Grassley Calls for Cuts in Marginal Income Tax Rates


? Sen. Chuck Grassley, chairman of the Committee on Finance, today said cuts in marginal tax rates will build more fairness into federal income taxes and stimulate the economy. Grassley's comments came after a hearing at which experts endorsed marginal rate cuts as President Bush proposes.

"When we're cutting taxes, we should start with individual income taxes," Grassley said. "First, that's only right because individuals are paying more than their fair share of taxes. Individual taxpayers built the tax surplus. As a result, individual taxpayers should get a refund. Second, cutting marginal tax rates will stimulate the economy. It's not enough to have tax cuts. We have to have the right kind of tax cuts."

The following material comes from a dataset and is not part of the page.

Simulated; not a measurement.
{"formula": "VCuAu2", "space_group": "P4/mmm", "property": "orbital make-up of the electronic states", "method": {"name": "r²SCAN, with Löwdin's projections of the states", "program": "our DFT code", "known_error": "In our tests on 61 crystals, our DFT code and VASP agreed within 0.05 eV on a centre and 1 point on a share nine times in ten, but another choice of orbitals often changes a share by 10 to 60% of itself, and typically moves a centre by 0.1 eV, or by 0.3 for an early metal's d and 0.7 for a metal's p."}, "notes": ["Our DFT code projects the states on free atoms' orbitals, made orthogonal by Löwdin's method, and our own script averages over energy, so counts and shares are approximate.", "A shell's centre is the mean energy of the middle 80% of its filled states, over all its element's atoms, and its marks are the means around their 10% and 90% points. Its count includes its share of the bonds, so a formally empty shell has one too.", "Energies are from the Fermi level, and states are counted down to −12 eV, or −17 for V 3d. A shell may have gaps between its marks, so its centre is a mean and needn't be a level. Weight in a distant band can pull a mark far out, and the centre too.", "Densities of states are of both spins, and are converged to about 5%, except beside narrow peaks and in dips. Those at the Fermi level are averaged over about 0.1 eV, so beside a steep edge they take in its tail.", "The rest of the states lies in shells that aren't named, such as most elements' outer s, or in no orbital, as between the atoms. Most metals' empty p shells aren't projected on, so their neighbours' counts and shares take in part of that weight.", "These states are calculated without spin–orbit coupling, which would split Au 5d.", "The remaining notes are on the crystal's structure and ground state.", "r²SCAN can give a metal moments that are too large, or that the real one lacks, and can choose the wrong order."], "values": {"filled_shells": {"V 3d": {"electrons_per_atom": 3.9, "centre_eV": -1.44, "lower_mark_eV": -5.0, "upper_mark_eV": -0.4}, "Cu 3d": {"electrons_per_atom": 9.8, "centre_eV": -2.5, "lower_mark_eV": -4.4, "upper_mark_eV": -1.8}, "Au 5d": {"electrons_per_atom": 9.7, "centre_eV": -5.06, "lower_mark_eV": -6.5, "upper_mark_eV": -2.8}}, "states_at_the_fermi_level_per_eV_per_atom": 0.36, "mean_states_per_eV_per_atom_in_ranges_from_the_fermi_level": {"−1.5 to 0 eV": 0.79, "−0.3 to 0 eV": 0.39, "0 to 0.3 eV": 0.39, "0 to 1.5 eV": 0.48}, "shares_at_the_fermi_level_percent": {"V 3d": 49, "Au 5d": 13, "Cu 3d": 5, "the rest": 33}, "states_at_the_fermi_level_per_eV_per_atom_of_its_element": {"V 3d": 0.7, "Cu 3d": 0.076, "Au 5d": 0.094}}, "structure": {"cell": {"a": 2.868, "c": 7.417}, "sites": [["V", "1a", 0, 0, 0], ["Cu", "1b", 0, 0, 0.5], ["Au", "2h", 0.5, 0.5, 0.2604]], "relaxed_in": "r²SCAN", "starting_structure": "a calculated one from the Alexandria database"}, "ground_state": {"method": "r²SCAN", "program": "our DFT code", "energy_above_hull_meV_per_atom": 13, "magnetic_order": "antiferromagnetic"}, "notes_on_the_results": {"notes": ["Within 1.5 eV of the Fermi level the density of states, per eV and atom and averaged over about 0.1 eV, is highest (1.38) at −0.95 eV. It stays above half of that from −1.33 to −0.43 eV. Within 1.5 eV of the Fermi level it is lowest (0.34) at +0.80 eV."]}, "run_times": {"this_property": ["Our DFT code, r²SCAN single point with density of states (8 atoms, 405 k-points, 2,304-point k-mesh for the density of states, spin-polarised): 18 s on 16 vCPUs (Intel Xeon)."]}}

Grassley said the federal government's over-collection of individual taxes is well-documented. He said the Congressional Budget Office's January 2001 Report to Congress shows that in 1992, collections from individual income taxes were 7.7 percent of the gross domestic product. As of 2000, the percentage is an astronomical 10.2 percent of the gross domestic product, Grassley said. Individual income taxes now take up the largest share of the gross domestic product on record, even above the levels imposed during World War II.

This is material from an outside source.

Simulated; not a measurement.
{"formula": "Sr2NiRh", "space_group": "Amm2", "property": "magnetic ground state among collinear orders", "method": {"name": "r²SCAN", "program": "dft", "known_error": "On metals of V to Ni other than oxides and halides in our tests, it told rightly whether a magnet has a net moment or is an antiferromagnet in 82 of 96, made strong magnets' net moments 14% too large on average, and gave moments to 13 of 22 that have no magnetic order. Its competing phases and elements may have used any of our builds. Put on one zero, their energies agreed within 0.13 meV per atom in nine of ten, but about one magnetic run in fifty ended in another state."}, "notes": ["The moments are spins alone, and a site's is that within a sphere whose radius is about 0.4 of its atom's shortest bond.", "Plain r²SCAN's moments in the antiferromagnetic metals that we tested were about right where the measured ones are large, but 1 to 2 μB too high where those are about 2 μB or less. Plain r²SCAN also gives moments, small or large, to many metals that have no magnetic order."], "caution": "Some of these results are doubtful; see the notes after them.", "values": {"magnetic_order": "antiferromagnetic", "kind_of_order_is_decided_in_this_method": true, "net_moment_μB_per_formula_unit": 0.0, "site_moments_μB": {"Ni": [0.49, -0.49], "Rh": [0.29, -0.29]}, "list_of_orders": [{"order": "the ground state's order (spins opposed in all of the Ni–Ni pairs at 4.64 Å and half of the Ni–Rh pairs at 5.46 Å)", "energy_meV_per_magnetic_atom": -6.3}, {"order": "parallel spins", "energy_meV_per_magnetic_atom": 0}, {"order": "spins opposed in none of the Ni–Ni pairs at 4.64 Å and all of the Ni–Rh pairs at 5.46 Å", "energy_meV_per_magnetic_atom": 0.8}]}, "structure": {"cell": {"a": 4.352, "b": 4.64, "c": 10.516}, "sites": [["Sr", "2a", 0, 0, 0], ["Sr", "2b", 0.5, 0, 0.2896], ["Ni", "2a", 0, 0, 0.6848], ["Rh", "2b", 0.5, 0, 0.607]], "relaxed_in": "r²SCAN", "starting_structure": "a calculated one from the Alexandria database"}, "ground_state": {"method": "r²SCAN", "program": "dft", "energy_above_hull_meV_per_atom": 43}, "notes_on_the_results": {"notes": ["By their coarse meshes of k-points, the list's energies can be several meV off.", "The crystal lies 43 meV per atom above another structure of this formula, one from Alexandria in space group R3m.", "Spins are parallel out to 4.35 Å, and opposed in all of the Ni–Ni pairs at 4.64 Å and in all of the Rh–Rh pairs at 4.64 Å. The spins form alternating (011) layers, 4.2 Å apart. DFT often gives a metal weak moments that the real one lacks, so this one's may not be real.", "This is the lowest state found from 11 collinear starts. The list's distances and energies, per Ni or Rh atom, are from rougher runs with fewer k-points, on the structure relaxed from parallel spins. With the full k-points, and relaxed only where that promised a gain, this state lies 7.3 meV per Ni or Rh atom below parallel spins. Relaxing this order promised next to no gain, so its structure is the one to which the parallel start relaxed. The list leaves out the state without moments, which lies at +14.9."]}}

Grassley said as further evidence that the current surpluses are borne by America's working men and women, corporate taxes during the past 10 years have increased from 1.6 percent of the gross domestic product to 2.1 percent. Estate taxes have remained essentially unchanged. Even with real gains in wages, which force people into higher tax brackets, individual taxpayers are the most deserving of tax relief, Grassley said.

Grassley said marginal rate cuts meet his principles for tax relief: efficiency, fairness and simplicity. Efficiency means that changes to the tax code must help grow the economy, Grassley said. Hearing witness Stephen Entin, president of the Institute for Research on the Economics of Taxation, said: "Left untreated, rising marginal tax rates would gradually slow the economic expansion."

Fairness means addressing inequities in the tax code, Grassley said. Simplicity means reducing complexities such as arbitrary phase-outs of benefits, personal exemptions and deductions, he said.

"Whatever the Finance Committee decides on tax cuts, our actions have to make sense with respect to the principles of efficiency, fairness and simplicity," Grassley said. "Marginal tax rate cuts pass every test with flying colors."